Over 80,000 Hikvision cameras have been discovered to be vulnerable to a critical command injection flaw that can be easily exploited via specially crafted messages sent to the vulnerable web server.
The flaw is identified as CVE-2021-36260, and Hikvision addressed it with a firmware update in September 2021.
According to a CYFIRMA whitepaper, tens of thousands of systems used by 2,300 organisations in 100 countries have yet to receive the security update.
CVE-2021-36260 has two known public exploits, one published in October 2021 and the other in February 2022, so threat actors of all skill levels can search for and exploit vulnerable cameras.
In December 2021, the ‘Moobot’ Mirai-based botnet used the specific exploit to spread aggressively and enlist systems in DDoS (distributed denial of service) swarms.
CVE-2021-36260 was among the actively exploited bugs in the then-published list when CISA issued an alert in January 2022, warning organisations that attackers could “take control” of devices and urging them to patch the flaw immediately.
Vulnerable and abused
According to CYFIRMA, Russian-speaking hacking forums frequently sell network entrance points based on exploitable Hikvision cameras that can be used for “botnetting” or lateral movement.
The cybersecurity firm discovered approximately 80,000 vulnerable Hikvision web servers in an analysed sample of 285,000 internet-facing Hikvision web servers.
The majority of these are in China and the United States, with over 2,000 vulnerable endpoints in Vietnam, the United Kingdom, Ukraine, Thailand, South Africa, France, the Netherlands, and Romania.
While there is no clear pattern for exploiting the flaw at the moment, because multiple threat actors are involved, CYFIRMA highlights the cases of Chinese hacking groups APT41 and APT10, as well as Russian threat groups specialising in cyberespionage.

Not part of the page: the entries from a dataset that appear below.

A slab (Si50Zr18), relaxed in rev-vdW-DF2 with the first 30 atoms held:
68
Lattice="9.9472 0 0 -3.7619 9.2084 0 0 0 25" pbc="T T F"
Si 2.498 0.55 6
Si 4.559 3.619 6
Si 6.621 6.689 6
Si 7.399 1.712 6.352
Si -0.487 4.781 6.352
Si 1.575 7.851 6.352
Zr 9.669 0.187 7.045
Zr 1.783 3.256 7.045
Zr 3.845 6.326 7.045
Zr 4.782 1.242 7.301
Zr 6.844 4.311 7.301
Zr -1.041 7.381 7.301
Si -0.833 2.787 7.994
Si 1.229 5.856 7.994
Si 3.291 8.926 7.994
Si 2.007 0.879 8.345
Si 4.068 3.949 8.345
Si 6.13 7.018 8.345
Si 5.917 2.707 9.291
Si -1.969 5.777 9.291
Si 0.093 8.846 9.291
Si 8.756 0.8 9.642
Si 0.871 3.869 9.642
Si 2.932 6.939 9.642
Zr 3.141 2.345 10.335
Zr 5.202 5.414 10.335
Zr -2.683 8.484 10.335
Zr 6.14 0.33 10.591
Zr 8.202 3.4 10.591
Zr 0.316 6.469 10.591
Si 0.514 1.882 11.278
Si 2.565 4.944 11.281
Si 4.64 8.033 11.281
Si 5.455 3.019 11.652
Si -2.432 6.086 11.652
Si -0.371 9.158 11.656
Si 7.28 1.805 12.603
Si -0.617 4.857 12.603
Si 1.454 7.932 12.609
Si 2.202 2.963 12.898
Si 4.257 6.05 12.903
Si -3.61 9.119 12.898
Zr 4.519 1.415 13.676
Zr 6.556 4.505 13.693
Zr -1.301 7.559 13.676
Zr -0.379 2.482 13.853
Zr 1.657 5.546 13.884
Zr 3.739 8.647 13.884
Si 3.923 4.017 14.445
Si 6.012 7.127 14.445
Si 1.86 0.978 14.574
Si 6.834 2.092 15.054
Si -1.053 5.16 15.054
Si 0.985 8.247 15.052
Si 8.707 1.116 16.151
Si 3.117 2.246 16.215
Si 0.56 3.796 16.151
Si 2.674 7.113 16.177
Si -2.6 8.543 16.215
Si 5.204 5.414 16.281
Si 2.794 4.714 16.435
Si 4.941 7.909 16.435
Si 5.033 1.09 16.648
Si 7.077 4.155 16.644
Si -0.805 7.206 16.648
Si 7.013 2.007 17.695
Si -0.905 5.026 17.694
Si 1.118 8.158 17.732

A slab (Si50Zr18), relaxed in rev-vdW-DF2 with the first 30 atoms held:
68
Lattice="9.9472 0 0 -3.7619 9.2084 0 0 0 25" pbc="T T F"
Si 2.498 0.55 6
Si 4.559 3.619 6
Si 6.621 6.689 6
Si 7.399 1.712 6.352
Si -0.487 4.781 6.352
Si 1.575 7.851 6.352
Zr 9.669 0.187 7.045
Zr 1.783 3.256 7.045
Zr 3.845 6.326 7.045
Zr 4.782 1.242 7.301
Zr 6.844 4.311 7.301
Zr -1.041 7.381 7.301
Si -0.833 2.787 7.994
Si 1.229 5.856 7.994
Si 3.291 8.926 7.994
Si 2.007 0.879 8.345
Si 4.068 3.949 8.345
Si 6.13 7.018 8.345
Si 5.917 2.707 9.291
Si -1.969 5.777 9.291
Si 0.093 8.846 9.291
Si 8.756 0.8 9.642
Si 0.871 3.869 9.642
Si 2.932 6.939 9.642
Zr 3.141 2.345 10.335
Zr 5.202 5.414 10.335
Zr -2.683 8.484 10.335
Zr 6.14 0.33 10.591
Zr 8.202 3.4 10.591
Zr 0.316 6.469 10.591
Si 0.508 1.885 11.266
Si 2.574 4.959 11.271
Si 4.63 8.02 11.271
Si 5.459 3.027 11.638
Si -2.437 6.079 11.637
Si -0.367 9.156 11.626
Si 7.288 1.788 12.583
Si -0.598 4.854 12.582
Si 1.443 7.94 12.636
Si 4.282 6.032 12.936
Si 2.219 2.94 12.956
Si -3.583 9.112 12.955
Zr 4.541 1.399 13.598
Zr -1.278 7.545 13.597
Zr 6.588 4.483 13.672
Zr -0.403 2.497 13.868
Zr 1.684 5.546 13.876
Zr 3.75 8.622 13.876
Si 3.952 4.007 14.437
Si 6.033 7.104 14.437
Si 1.902 0.949 14.452
Si 6.801 2.072 15.019
Si -1.046 5.197 15.018
Si 0.968 8.256 15.054
Si 8.488 0.909 16.247
Si 0.669 4.078 16.247
Si 5.321 5.336 16.198
Si 2.716 7.083 16.186
Si 4.542 1.203 16.45
Si 0.761 1.717 16.43
Si -1.103 7.62 16.447
Si 2.935 4.748 16.471
Si 4.96 7.766 16.47
Si 7.17 4.095 16.693
Si 6.674 1.902 17.604
Si -0.935 5.383 17.602
Si 1.054 8.196 17.578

They cite a cyberespionage campaign called “think pocket” that has been targeting a popular connectivity product used in a variety of industries around the world since August 2021.
“From an External Threat Landscape Management (ETLM) perspective, cybercriminals from countries that may not have friendly relations with other nations could use the vulnerable Hikvision camera products to launch geopolitically motivated cyber warfare,” CYFIRMA explains in the whitepaper.
Weak passwords are another issue.
Aside from the command injection vulnerability, there is also the issue of weak passwords that users create for convenience or that come with the device by default and are not reset during the initial setup.
On clearnet hacking forums, Bleeping Computer discovered multiple offerings of lists, some even free, containing credentials for Hikvision camera live video feeds.
If you own a Hikvision camera, you should prioritise installing the most recent firmware update, using a strong password, and isolating the IoT network from critical assets using a firewall or VLAN.